Data collection came under the purview of General Data Protection Regulation (GDPR)in 2018. GDPR was introduced to strengthen individuals’ control on their personal data and to streamline international business regulations. The regulation has a direct effect on all EU member states, which means every organisation that is established in the EU or processes data of EU individuals for the exchange of goods and services have to abide by the GDPR law. Breaching the policy may result in heavy penalties.
If you are in an industry that targets EU individuals and collects their data through mobile apps, you must comply with the GDPR law.

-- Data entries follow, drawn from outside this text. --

Relaxed structures from a DFT study of interstitial H near the interface of amorphous HfO2 on amorphous In2O3

They can include metastable forms and reference structures, such as a clean host or a free molecule. Learned potentials proposed many of the starting structures, and made any amorphous part.

A periodic cell (HHf40In52O158, charge +1), relaxed in r2SCAN:
251
Lattice="11 0 0 0 11 0 0 0 26.2338" pbc="T T T"
O 10.901 9.488 0.033
Hf 7.71 8.158 0.178
O 5.889 9.5 0.207
Hf 5.483 5.543 0.306
O 9.521 7.184 0.308
O 1.102 0.81 0.548
O 10.97 4.569 0.456
In 9.837 0.225 0.609
In 1.81 5.659 0.598
O 3.829 6.54 0.648
O 7.754 0.873 0.726
O 2.725 3.661 0.981
O 2.755 9.555 1.185
In 0.775 2.844 1.311
In 5.772 0.368 1.361
In 4.513 8.381 1.536
O 3.807 1.251 1.575
O 6.468 7.258 1.674
H 2.002 8.25 1.724
O 8.598 9.372 1.678
O 9.918 1.973 1.853
In 10.546 8.396 1.931
In 7.95 2.881 2.018
O 5.577 4.621 2.066
O 1.482 7.493 2.125
In 2.142 0.16 2.444
O 6.125 2.014 2.639
In 4.202 3.064 2.687
O 8.281 4.771 2.922
O 1.126 5.01 2.851
O 5.529 10.045 3.082
O 0.165 10.248 3.066
O 1.406 2.016 3.216
In 7.416 9.15 3.346
In 6.525 5.903 3.44
O 4.23 7.498 3.464
In 10.166 5.343 3.562
In 2.392 6.47 3.849
O 10.047 7.46 3.754
In 10.309 1.433 3.873
O 8.271 2.039 4.086
O 3.533 4.496 4.173
O 7.183 7.533 4.508
O 2.649 10.577 4.486
In 6.351 0.989 4.578
O 4.37 1.988 4.636
O 10.476 3.453 4.619
In 1.597 3.638 4.623
In 4.192 9.055 4.901
O 7.836 10.453 4.902
In 0.769 9.616 5.042
O 2.211 8.072 5.317
O 6.449 4.979 5.402
In 8.332 3.573 5.543
O 9.28 5.468 5.647
O 1.315 5.582 5.588
O 10.679 0.491 5.673
In 8.971 7.49 5.671
In 4.811 3.71 5.816
In 3.196 0.878 6.126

How has GDPR impacted the mobile app market in India
The biggest challenge is that most organisations employ third parties to conduct analytics, and inadvertently share data without the express consent of users. Further, a lot of apps (in India and globally) personalise offerings basis the user data available. If EU clients request for deletion of their personal information, it will pose a problem in the way these apps operate.
Banking institutions may conduct credit credibility checks by assessing people’s social media profiles. If an EU user requests them to not use the information available online, it will be difficult for organisations to create different procedures for one potential client.

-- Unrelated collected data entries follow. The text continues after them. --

Mo 5.481 1.581 3.228
Ru 1.365 3.924 3.175
Ru 4.079 3.926 3.182
Ru 6.801 3.924 3.182
Ru 0.027 6.308 3.184
Ru 2.741 6.28 3.187
Ru 5.446 6.291 3.192
Ru 1.364 0.778 5.327
Ru 6.824 0.807 5.329
Ru 0.007 3.135 5.345
Ru 2.772 3.129 5.318
Ru 1.329 5.468 5.342
Ru 4.095 5.497 5.318
Ru 6.838 5.491 5.325
Ru -0.014 7.85 5.332
Mo 5.568 -1.569 5.403
Ru 4.071 0.808 5.354
Ru 5.409 3.147 5.36
Mo 2.646 7.832 5.389
Mo 2.823 4.716 7.484
Ru 6.795 -2.354 7.575
Ru 4.103 -2.341 7.593
Ru 2.717 0.016 7.606
Ru 5.456 0 7.59
Ru 1.373 2.347 7.58
Ru 4.064 2.376 7.576
Ru 6.786 2.367 7.591
Ru -0.017 4.701 7.573
Ru 5.482 4.755 7.605
Mo 1.268 7.09 7.625
Ru 0.017 9.424 7.55
Ru 4.092 -0.781 9.726
Ru 6.818 -0.794 9.721
Mo -0.013 1.557 9.736
Ru 2.742 1.586 9.741
Ru 4.102 3.931 9.733
Ru 6.816 3.934 9.725
Mo 1.361 3.983 9.717
Ru -0.031 6.293 9.734
Ru 2.72 6.298 9.747
Ru 5.442 6.283 9.735
Ru 1.379 -0.789 9.753
Ru 5.439 1.58 9.756
Mo 2.709 0.014 11.846
Mo 5.491 0.011 11.83
Ru 1.359 7.057 11.85
Ru 6.804 -2.367 11.883
Ru -0.004 0.004 11.864
Ru 1.342 2.372 11.864
Ru 4.088 2.379 11.878
Ru 6.826 2.384 11.874
Ru -0.007 4.716 11.889
Ru 2.725 4.718 11.856
Ru 5.45 4.734 11.865
Ru 4.098 7.064 11.873

The alloy (Mo12Ru60), relaxed in r2SCAN:
72
Lattice="8.1758 -4.7203 0 0 9.4406 0 0 1.5734 12.9844" pbc="T T T"
Ru 1.376 0.788 1.033
Ru 4.095 0.815 1.046
Ru 6.805 0.779 1.026
Ru 8.14 3.139 1.045
Ru 5.453 3.155 1.034
Ru 1.329 5.488 1.044
Mo 4.119 5.509 1.029
Ru 6.833 5.504 1.031
Ru 5.474 -1.566 1.066
Ru 0.003 3.139 1.059
Ru 2.717 3.144 1.054
Mo 2.662 7.882 1.068
Mo 4.097 -0.816 3.148
Ru 8.172 -3.143 3.23
Ru 6.838 -0.781 3.204
Ru 2.713 1.575 3.23
Mo 5.485 1.594 3.239
Ru 1.36 3.924 3.199
Ru 4.068 3.928 3.231
Ru 6.808 3.93 3.21
Ru 0.027 6.307 3.222
Ru 2.734 6.276 3.214
Ru 5.458 6.278 3.228
Ru 1.315 8.677 3.22
Ru 8.167 -1.572 5.34
Ru 1.367 0.801 5.341
Ru 6.811 0.788 5.337
Ru 2.723 3.155 5.346
Ru 4.085 5.506 5.343
Mo 2.688 7.867 5.339
Mo 5.464 -1.585 5.4
Ru 4.086 0.815 5.356
Ru 8.169 3.131 5.364
Ru 5.442 3.161 5.358
Ru 1.348 5.49 5.355
Ru 6.821 5.49 5.359
Ru 8.144 -3.11 7.484
Ru 4.08 -0.761 7.517
Ru 6.864 -0.824 7.52
Ru 2.724 1.545 7.507
Ru 5.441 1.576 7.482
Mo 4.137 3.847 7.514
Ru 1.34 3.928 7.483
Ru 6.817 3.948 7.487
Ru 0.025 6.293 7.505
Mo 2.699 6.35 7.506
Ru 5.488 6.289 7.508
Ru 1.355 8.65 7.505
Ru 6.798 -2.351 9.746
Ru 2.721 -0.034 9.742
Ru 5.477 0.013 9.734
Mo 1.367 2.293 9.726
Ru 4.118 2.348 9.741
Ru 0.006 4.729 9.709
Ru 1.301 7.096 9.742
Ru 6.803 2.342 9.761
Ru 5.463 4.735 9.754
Ru 8.159 4.731 9.759
Mo 2.738 4.778 9.774
Ru 4.104 7.078 9.764
Ru 5.46 -1.589 11.896
Ru 1.368 0.795 11.894
Mo 4.065 0.802 11.864
Mo 6.848 0.798 11.873
Ru 0 3.14 11.902
Ru 2.707 3.158 11.887
Ru 5.454 3.155 11.888
Ru 1.356 5.508 11.895
Ru 4.092 5.501 11.913
Ru 6.814 5.518 11.89
Ru 2.727 7.84 11.899
Ru 0.018 7.887 11.903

These challenges are complicated but have to be addressed if organisations want to avoid penalty and loss of credibility. Here are some ways to ensure compliance.
How to comply with GDPR
- Review your application – mention each aspect of data collection throughout your app. Don’t mandate users to fill data where it is not necessary.
- Do not auto-fill forms; ask for users’ consent in filling up forms in a clear and simple language. Users may or may not want to subscribe to ads, newsletters, etc. Give them the right to choose.
- Privacy by design is imperative. It means that you must only hold and process data that is crucial for your app, you must also inform the user why you are collecting it.
For example, if your application offers home-delivery of items, you may require the phone number of a user. You must specify that you need their number to schedule the delivery, assist them with the product, etc.
- Inform users about how to manage, collect or delete the data shared on your application. In other words, give users control over how they want to share their personal information.
- Strengthen user-data security, secure the data on the cloud with encryption.
- If you share user data with any third party, they must also comply with GDPR.
What happens when you don’t comply with GDPR?
Non-compliance with the GDPR may result in corrective actions such as a limitation or ban on data processing, or suspension of data flow to collectors in a third country. Depending on the severity, a company may be penalised for two percent of its global revenue or 10 million EUR, whichever is higher. The maximum fine that a company might have to pay on breaching the law is four percent of its global revenue or 20 million EUR, whichever is higher.